▶ Prompt
Below are the records; count how many of their lines carry "case" and give only the number.
*** Opening Input material ***
First-principles data

## rupture of the Si–Cl bond in SiH3-Cl by hydrolysis in aqueous medium with HF as promoter, microsolvated by 3 extra waters, 1 mol/L etchant, associative route
r2SCAN-D4/SMD//B3LYP-D4 results
remark: this method missed its lab check
Gibbs energy of the reactant complex relative to the separated reactants (25 °C): 21.4 kJ/mol
Gibbs energy of the intermediate relative to the separated reactants (adduct, 25 °C): 22.9 kJ/mol
Gibbs energy of the second transition state relative to the separated reactants (Si-Cl breaks and 4 H transfers, 25 °C): 22.9 kJ/mol
Gibbs energy of the product complex relative to the separated reactants (25 °C): -5.9 kJ/mol

## dehydrated amorphous SiO2 with strained, exposed Si sites and 1.4 free OH/nm², reacted ZrCp(NMe2)3 (split into C9H17N2Zr (on O) and C2H6N (on Si)), adsorbed at an areal density of 0.69/nm²
r2SCAN on r2SCAN+rVV10 geometries results
remark: one small patch, and a learned potential made the glass; the surface is metastable, as it has a lower form; other products may be lower
shift of the vacuum level by the adsorbate (relative to the adsorbate-free surface): -0.69 eV

## interfacial diffusion of O along the Ti-terminated Cu(111)–TiN(111) coincidence boundary, 4:3 supercell match, relative rotation 30°, with the strain (-2.4% and -2.4%) applied to TiN
RPBE results
remark: the same calculation in r2SCAN missed its lab check; an idealized interface
segregation energy from its most stable site in bulk Cu (negative if bound): -2.86 eV

## a-In-Ga-O (In:Ga = 2:1) containing an H_i defect, 180-atom model no. 6
DFT-HSE06 results
remark: a learned potential made the glass; the activation energy is too high, to judge by measurements
long-range migration barrier from the deepest site (charge +1): 1.48 eV

## gaseous triisobutylaluminium (Al(iBu)3), C atom (bonded to 2 H, C and Al; one of 3 alike), free molecule
PBEsol ΔSCF on r2SCAN+rVV10 geometries results
remark: its lab check passed, but lacked some of these elements
core-level C 1s binding energy (from the vacuum level, calibrated to one measured line): 289.06 eV
core-level C 1s binding-energy shift (relative to C bonded to 4 H in gaseous CH4): -1.78 eV

## gaseous Sn(CF3)⁻, triplet, anion of: (trifluoromethyl)tin
ωB97M-V//ωB97X-D3(BJ) results
remark: the singlet is spin-contaminated, so the true gap is probably about twice this
electronic energy of the singlet relative to the triplet: 0.18 eV

## amorphous Si3N4 film surface with NH2 and NH site densities of 4.3 and 4.3 nm⁻², respectively, reaction N-H* + HfCpCl3 → N-Hf(C5H5)Cl2* + HCl (HfCpCl3 = trichloro(cyclopentadienyl)hafnium), surface cell area 1.16 nm²
optB88-vdW//r2SCAN+rVV10 results
remark: r2SCAN+rVV10 missed its lab check on barriers; its edge-sharing tetrahedra may be unusually reactive; one patch of a glass that a learned potential made; the slab has a lower form
activation barrier (from the adsorbed state): 0.83 eV
transition-state energy (relative to the separated reactants): -0.66 eV
largest barrier from a minimum on the path itself: 0.96 eV

## Si–N bond cleavage in Si(NH2)3-NHCH3 (a cluster model of SiCN) by F⁻ in aqueous solution, microsolvated by 3 extra waters, 1 mol/L etchant, associative route
DLPNO-CCSD(T)/CBS//B3LYP-D4 plus ωB97M-V/SMD solvation results
remark: this method missed its lab check; the change with temperature is unreliable; ωB97M-V's Si-N barriers are far below those from measured etch rates
log10 of the Eyring rate per bond in s⁻¹ (80 °C, 1 mol/L of etchant): -0.8

## CHC(O)CHC(C)O(ads) → CC(O)CHC(C)O(ads) + H(ads) on the Mo(111) surface
harmonic transition-state theory on optB88-vdW//rev-vdW-DF2 results
remark: the same calculation in rev-vdW-DF2 missed its lab check on barriers
log10 of the forward rate constant in s⁻¹ (200 °C): 3.9
log10 of the forward rate constant in s⁻¹ (300 °C): 5.6
log10 of the forward rate constant in s⁻¹ (400 °C): 6.8
log10 of the backward rate constant in s⁻¹ (300 °C, per site at unit coverages): 5.9

## reaction Ta(N(CH3)2)2* → Ta(N(CH3)2)* + N(CH3)2* on N-terminated ε-TaN(10-11)
harmonic transition-state theory on RPBE//rev-vdW-DF2 results
log10 of the forward rate constant in s⁻¹ (200 °C): 1.6
log10 of the forward rate constant in s⁻¹ (300 °C): 3.5
log10 of the forward rate constant in s⁻¹ (400 °C): 4.8
log10 of the backward rate constant in s⁻¹ (300 °C, per site at unit coverages): 1.4

## slab model of the monoclinic HfO2 (-111) surface (P21/c, free-standing, 5 cation layers), 3 H2O adsorbed on each surface per 44 Å² cell
one-shot HSE06 on r2SCAN+rVV10 orbitals and geometries results
remark: not checked against measurements; sensitive to the arrangement of H
change in ionisation energy from the bare film (from the bulk band edge, mean of both faces): -1.20 eV

## non-crystalline TiO2 with 4.1 surface OH groups per square nanometer, reaction Ru(dmbd)(CO)3 → Ru(dmbd)(CO)2* + CO (Ru(dmbd)(CO)3 = tricarbonyl(2,3-dimethylbutadiene)ruthenium), surface cell area 1.46 nm²
HSE06-D3(BJ)//r2SCAN+rVV10 results
remark: r2SCAN+rVV10 missed its lab check on barriers; one patch of a glass that a learned potential made
activation barrier (from the adsorbed state): 1.87 eV
transition-state energy (relative to the separated reactants): 0.67 eV

## sinoite (disilicon dinitride oxide), H_i–H_i center, charge 0, Cs symmetry, local vibrational mode: the only one, mainly a stretch of H-H
DFT-r2SCAN results
anharmonic fundamental wavenumber (along this mode alone): 4277 cm-1
anharmonic first-overtone wavenumber: 8342 cm-1
anharmonic fundamental wavenumber (with D in place of both H): 3070 cm-1
anharmonic H/D wavenumber ratio: 1.393
anharmonic change of the wavenumber (from the harmonic one): -4.6 %

## single Ni atom on free-standing graphene with a mono-H-terminated divacancy (4 rim atoms, one H each)
RPBE on r2SCAN+rVV10 geometries results
remark: the same calculation in r2SCAN+rVV10 missed its lab check
binding energy (at its deepest site, against the free atom, positive if bound): 1.44 eV
energy relative to the free atom (at the transition state for passing through): -0.81 eV
energy relative to an adatom on the pristine sheet (at its deepest site): -0.69 eV
energy relative to an adatom on the pristine sheet (at the transition state for passing through): -0.06 eV

## an adatom of H on free-standing monolayer GeSe (puckered)
DFT-HSE06 results
highest stable charge: 1 e
lowest stable charge: -1 e

## Ru interstitial in a-SiBCN with 8% H, net charge -1, Fermi energy at midgap, cell average over ground-state sites
DFT-r2SCAN results
remark: not checked against measurements; the glass is a bond-switching model; the guest binds to a flaw of the glass in some cells; the glass settled further in some cells
solution energy (against bulk Ru): 1.54 eV
solution energy (against a free Ru atom): -4.73 eV

## polar dissociation of an isolated Ni(C2H4)(CO)2 molecule to Ni(CO)2⁻ and C2H4⁺ by electron impact
r2SCAN-D4//ωB97X-D3(BJ) results
remark: not checked against measurements; the double hybrid and the other functionals disagree
thermochemical threshold energy at 0 K: 11.03 eV

## gas-phase reaction PbEt2 → PbHEt + C2H4
transition-state theory on ωB97M-V//PBE0-D3(BJ) results
remark: not checked against measurements; the saddle lies below the separated products
log10 of the high-pressure rate constant in s⁻¹ (200 °C): 1.6
log10 of the high-pressure rate constant in s⁻¹ (300 °C): 3.6
log10 of the high-pressure rate constant in s⁻¹ (400 °C): 5.1

## clean Cu(111), reaction [I]* + HfCl4 → Cl* + [I]HfCl3 at a full inhibitor layer of iodoethane (bound by EtI → C2H5* + I*; 2.7 per nm²), surface cell area 1.48 nm²
rev-vdW-DF2//r2SCAN+rVV10 results
remark: not checked against measurements; from a constrained structure, not a true saddle; the products lie above the transition state; the top may be a constrained point on the way into the layer
transition-state energy (relative to the separated reactants): -0.20 eV

## dimerized Si(100) (2×1) with a monolayer of H, one on each dimer atom, Al atom (in AlCl2; bonded to 2 Cl, and to Si of the surface) of the adsorbed product of the step Si-H* + AlCl3 → Si-AlCl2* + HCl, adsorbed at an areal density of 0.85/nm²
r2SCAN on r2SCAN+rVV10 geometries results
remark: the product may have lower forms
Bader charge of Al (ground state): 2.12 e
Bader charge of Al (with the core hole, counting its charge): 1.34 e
adsorbate's gain of Bader electrons with the core hole (which overstates the charge transfer): 1.33

## a-Al2O3 surface, F surface density 7.2 nm⁻², top Al atom (originally bonded to 2 O and 2 F) carrying 3 Cl (the surface has 3 F fewer), 1.11 nm² supercell
r2SCAN+rVV10 results
remark: a state may be metastable; one patch of a glass that a learned potential made; the surface is metastable, as it has a lower form
Bader charge of the Al atom: 2.50 e
total Bader charge of the ligands: -2.46 e
outward displacement of the Al atom: 0.91 Å
length of the Al atom's shortest bond to the surface: 1.82 Å
number of the Al atom's remaining bonds to the surface: 1

## Si–Si oxidation reaction between the HO2⁻ anion and the SiH(OH)2–SiH3 molecular cluster model of silicon in water, microsolvated by 3 additional H2O, c(etchant) = 1 mol/L, oxidation in multiple steps
PBE0-D3(BJ)/SMD//B3LYP-D4 results
remark: this method missed its lab check
Gibbs energy barrier at 25 °C (largest rise from the reactants or any minimum reached first): 35.8 kJ/mol
log10 of the Eyring rate per bond in s⁻¹ (25 °C, 1 mol/L of etchant): 6.5

## InGaZnO4 (amorphous, quench rate = 270 K/ps), In atom (bonded to 6 O; 2.37 Å from the defect) at an O vacancy (charge +2; the missing O was bonded to 3 In and 1 Zn; nearest metals In at 1.8 Å, Zn at 2.2 Å, In at 2.4 Å, In at 2.6 Å and Zn at 3.3 Å)
DFT-r2SCAN results
remark: such values missed their lab check, which had only other elements; a learned potential made the glass; includes a lasting rearrangement of the glass
quadrupole coupling C_Q of ¹¹⁵In: 307 MHz
field-gradient asymmetry η: 0.46

## substitutional Si on Ni sites at the Σ3 (112)[1-10] STGB in CsCl-structured NiAl, solute concentration per unit boundary area: 2.49 nm⁻²
PBEsol + Landauer transport results
remark: the same calculation in r2SCAN missed its lab check on pure metals' clean boundaries; the solute changed the boundary's structure; may not be converged
specific resistance added to the clean boundary's: 0.232 fΩ m²
specific resistance: 0.512 fΩ m²
mean electron reflection probability: 35.0 %
Landauer conductance per area: 0.6830 ×10¹⁵ S/m²

## lanthanum rhenium silicide LaRe2Si2 in Imma, relaxed using the r2SCAN functional, a the shortest axis and c the longest
DFT-PBEsol results
mean Fermi velocity: 3.89 ×10⁵ m/s

## wurtzite beryllium oxide in P63mc, P_Be center, +3 charge state, 1 × 10²⁰ defects per cm³, excluding phonon scattering by free carriers
r2SCAN + T-matrix and Boltzmann transport results
remark: this method missed its lab check on dopants that give free carriers; the defect's scattering is probably a little low
lattice thermal conductivity at 300 K (perpendicular to c): 143 W/(m K)
lattice thermal conductivity at 300 K (along c): 144 W/(m K)

## F⁻ + TaF4(C2H4)⁺ ion-pair channel of gas-phase TaF5(C2H4) under electron impact
B2GP-PLYP-D3(BJ)//ωB97X-D3(BJ) results
remark: not checked against measurements
thermochemical threshold energy at 0 K: 9.61 eV

## an extra K atom in amorphous Si3N4, Fermi level at mid-gap
PBEsol on r2SCAN geometries results
remark: not checked against measurements; a learned potential made the glass; the guest binds to a flaw of the glass in some cells
most stable charge state: 1 e

## interstitial H near the interface of amorphous SiO2 on amorphous InGaZnO4, 5.3 Å into the amorphous InGaZnO4 from interface 1, bonded to 1 O at charge +1, bonded to 1 Ga at charge -1, Fermi level at the VBM of amorphous InGaZnO4, against H2 molecules
HISS results
remark: one site in one model; not checked against measurements
formation energy (charge +1): -3.58 eV
formation energy (charge -1): 4.62 eV

## Si(OEt)4 adsorbed on bare MgO(100), coverage 0.71 per nm², intact
HSE06-D3//r2SCAN+rVV10 results
remark: not checked against measurements
adsorption energy (negative if bound): -2.61 eV

## gaseous GaI2, name: gallium diiodide
ωB97M-V//ωB97X-D3(BJ) results
I 5p share of the orbital emptied by vertical ionization: 48 %
Ga 4s share of the orbital emptied by vertical ionization: 30 %
Ga 4p share of the orbital emptied by vertical ionization: 17 %
share of the orbital emptied by vertical ionization that lies outside the free atoms' occupied shells: 5 %
root-mean-square radius of the orbital emptied by vertical ionization: 2.3 Å

## zinc-blende gallium phosphide, V_P center, charge -2, spin 1/2, about C2 symmetry, nucleus: P with 4 Ga at 2.34 to 2.41 Å, 2.41 Å from the atom with the most spin, mean of 2 alike
DD-PBE0 on HSE06 geometries results
remark: this charge is never the stable one; the isotropic part lacks core polarization
isotropic ³¹P hyperfine coupling a: 81.3 MHz
axial ³¹P hyperfine coupling b (A∥ = a + 2b): 10.2 MHz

DFT results

AgUF6 (R-3) was studied in r2SCAN+U, where its electron effective mass m* equals 6.80 m_0.

Au2CsI8U (C2/m) was studied in r2SCAN+rVV10, where its occupation n_5p per Cs atom equals 6.0, its occupied Cs 5p band centre relative to the VBM equals -7.70 eV, its occupation n_5d per Au atom equals 9.7, its occupied Au 5d band centre relative to the VBM equals -2.61 eV, its occupation n_6d per U atom equals 2.7 and its occupation n_5f per U atom equals 2.9.

NSbSe (P21/c) was studied in r2SCAN+rVV10 shifted to the HSE06 gap, where its calculated absorption onset relative to the band gap equals 0.41 eV, its photon energy at which the direct absorption coefficient reaches 10 μm⁻¹ equals 2.42 eV, its absorption coefficient at 589 nm from direct transitions equals 0.00 per μm and its limiting efficiency of a 0.5-micrometre-thick solar cell based on the direct absorption spectrum equals 14.3 %.

Within r2SCAN+rVV10, C28H32NiP2S2 (P-1) is found to have an occupation n_3d per Ni atom of 8.8, an occupied Ni 3d band centre relative to the VBM of -1.31 eV, an occupation n_2p per C atom of 3.2, an occupation n_3p per P atom of 2.9, an occupation n_1s per H atom of 0.7 and an occupied H 1s band centre relative to the VBM of -6.40 eV.

IrSbSc (Pnma) was studied in r²SCAN, where its average Bader charge of Sc equals 1.62 e, its average Bader charge of Ir equals -1.67 e and its average Bader charge of Sb equals 0.05 e.

Within r2SCAN+U, Tutton salt Cs2Cr(SO4)2·6H2O is found to have a μ_0M of 0.13 T.

As3Fe2P (Pm) was studied in HSE06, where its calculated band gap equals 1.24 eV.

C22H16O (P-1) was studied in r2SCAN+rVV10 shifted to the HSE06 gap, where its long-wavelength index of refraction equals 1.96, its ε_∞ equals 3.85, its index of refraction n for 589 nm light equals 2.14, its optical anisotropy Δn in the long-wavelength limit equals 0.558, its double refraction for 589 nm light equals 0.850 and its photon energy at which the direct absorption coefficient reaches 1 μm⁻¹ equals 2.73 eV.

At the PET-OMat-S (machine-learned potential) level, KBTiO4 [I-4] shows a volume of 15 Å³ per atom. At the GGA-PBEsol level, AuCuGa2O4 [No. 187] shows a volume of 11 Å³ per atom. According to r2SCAN+SOC, Zr6PtSb2 [No. 189] has a volume of 22 Å³ per atom. At the LDA level, tetragonal PdO [No. 131] shows a volume of 12 Å³ per atom. In experiments on PdO (P42/mmc), the volume is 12.23 Å³/atom (diffraction). According to GGA-PBEsol, MnV4W [No. 216] has a volume of 13 Å³ per atom. According to r²SCAN, TaNb3Pd4 [I4/mmm] has a volume of 16 Å³ per atom. According to PET-MAD-S 1.6 (machine-learned potential), HgRh2O4 [Fd-3m] has a volume of 12 Å³ per atom. According to MACE-MPA-0 (machine-learned potential), calcite-type SrCO3 has a volume of 15 Å³ per atom. In the lab, SrCO3 (Pnma) shows a volume of 12.84 Å³/atom (diffraction).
First-principles data

formula; symmetry; system; theory; remark; result; experiment
Ba3NiO4; R-3c; -; HSE06 hybrid DFT; -; "theoretical widest band gap in the vicinity of the Fermi level 3.536 eV; theoretical E_LUMO − E_HOMO 3.536 eV; largest on-site spin moment 1.509 μ_B"; -
orthorhombic K2SiAs2; Ibam; Ga dopant on a Si site (GaSi), 1 in 10; HSE06 hybrid DFT; -; "theoretical widest band gap in the vicinity of the Fermi level 1.693 eV; theoretical E_LUMO − E_HOMO 0.000 eV"; -
monoclinic Rb5H3Cl2; C2/m; neutral missing H atom (VH) (6-fold site), 30-atom cell; DFT (PBEsol); -; "theoretical widest band gap in the vicinity of the Fermi level 1.992 eV; theoretical E_LUMO − E_HOMO 0.686 eV"; -
monoclinic lanthanum orthotantalate; P2_1/c; C dopant on an O site (CO) (site 3 of 4), 6.25% C; mBJ; -; "theoretical widest band gap in the vicinity of the Fermi level 2.764 eV; theoretical E_LUMO − E_HOMO 2.764 eV"; -
wolframite-type scandium orthoniobate; -; La dopant on a Sc site (LaSc), 1 in 4; DD-RSH-CAM; -; "theoretical widest band gap in the vicinity of the Fermi level 6.151 eV; theoretical E_LUMO − E_HOMO 6.151 eV"; undoped ScNbO4 (monoclinic wolframite-type, P2/c): band gap = 4.8 eV (powder, UV-vis diffuse reflectance)
monoclinic calcium lanthanum ruthenium oxide CaLa2RuO6; P2_1/c; Sn dopant on a Ca site (SnCa), 1 in 4; r2SCAN+D3(BJ)-ATM; -; "theoretical widest band gap in the vicinity of the Fermi level 0.221 eV; theoretical E_LUMO − E_HOMO 0.221 eV"; -
rhombohedral lanthanum aluminum oxide; -; Ru dopant on an Al site (RuAl), 12.5% Ru; HSE06 hybrid DFT; doubtful; theoretical widest band gap in the vicinity of the Fermi level 2.182 eV; undoped LaAlO3 (perovskite, R-3c): band gap = 5.6 eV
Ta2GeO6; Cc; Se substituting for O (site 4 of 6), 1 in 24; DD-PBE0; -; "theoretical widest band gap in the vicinity of the Fermi level 3.233 eV; theoretical E_LUMO − E_HOMO 3.233 eV"; -
monoclinic palladium silver oxide PdAgO2; P2/m; neutral missing Pd atom (VPd) (6-fold site), 24-atom cell; mBEEF; -; "theoretical widest band gap in the vicinity of the Fermi level 0.592 eV; theoretical E_LUMO − E_HOMO 0.000 eV"; -
Zr2Sn2S7Se; Pm; -; HLE16; -; "theoretical widest band gap in the vicinity of the Fermi level 0.482 eV; theoretical E_LUMO − E_HOMO 0.482 eV"; -
Cd2Zn4SeTe5; #1; B atom occupying a Zn lattice site (site 1 of 4), 1-in-8 replacement; r2SCAN meta-GGA; -; "theoretical widest band gap in the vicinity of the Fermi level 0.848 eV; theoretical E_LUMO − E_HOMO 0.000 eV"; -
LaCuO3; Ama2; -; HSE06 hybrid DFT; -; "theoretical widest band gap in the vicinity of the Fermi level 2.472 eV; theoretical E_LUMO − E_HOMO 2.472 eV"; -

Computed values

According to r2SCAN+rVV10, ZnYAsTe (P3m1, No. 156) has a net magnetization of 0.00 μB per atom.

## bare TiN (100) substrate, surface Ti atom (bonded to 5 N, and to N of the adsorbate; 0.1 Å below the adsorbate-free surface's top heavy atom) beside reacted N2O (split into N2 (on Ti) and O (on Ti)), areal coverage of 0.86 per square nanometer
PBEsol ΔSCF on r2SCAN+rVV10 geometries results
remark: its lab check passed, but had no case like this; other products may be lower
ΔBE(Ti 2p3/2) vs. the substrate peak: -0.01 eV

## bare C54-TiSi2(001), surface Ti atom (bonded to 8 Si, and to Cl and Ta of the adsorbate; level with the adsorbate-free surface's top heavy atom; one of 2 alike) beside intact adsorbed TaCl5, coverage 0.64 per nm²
PBEsol ΔSCF on r2SCAN+rVV10 geometries results
remark: its lab check passed, but had no case like this; the thin slab distorts; the surface is metastable, as it has a lower form; at best metastable, as a reacted form is lower
ΔBE(Ti 2p3/2) vs. the substrate peak: 0.56 eV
*** Closing Input material ***
▶ Result for this exercise
2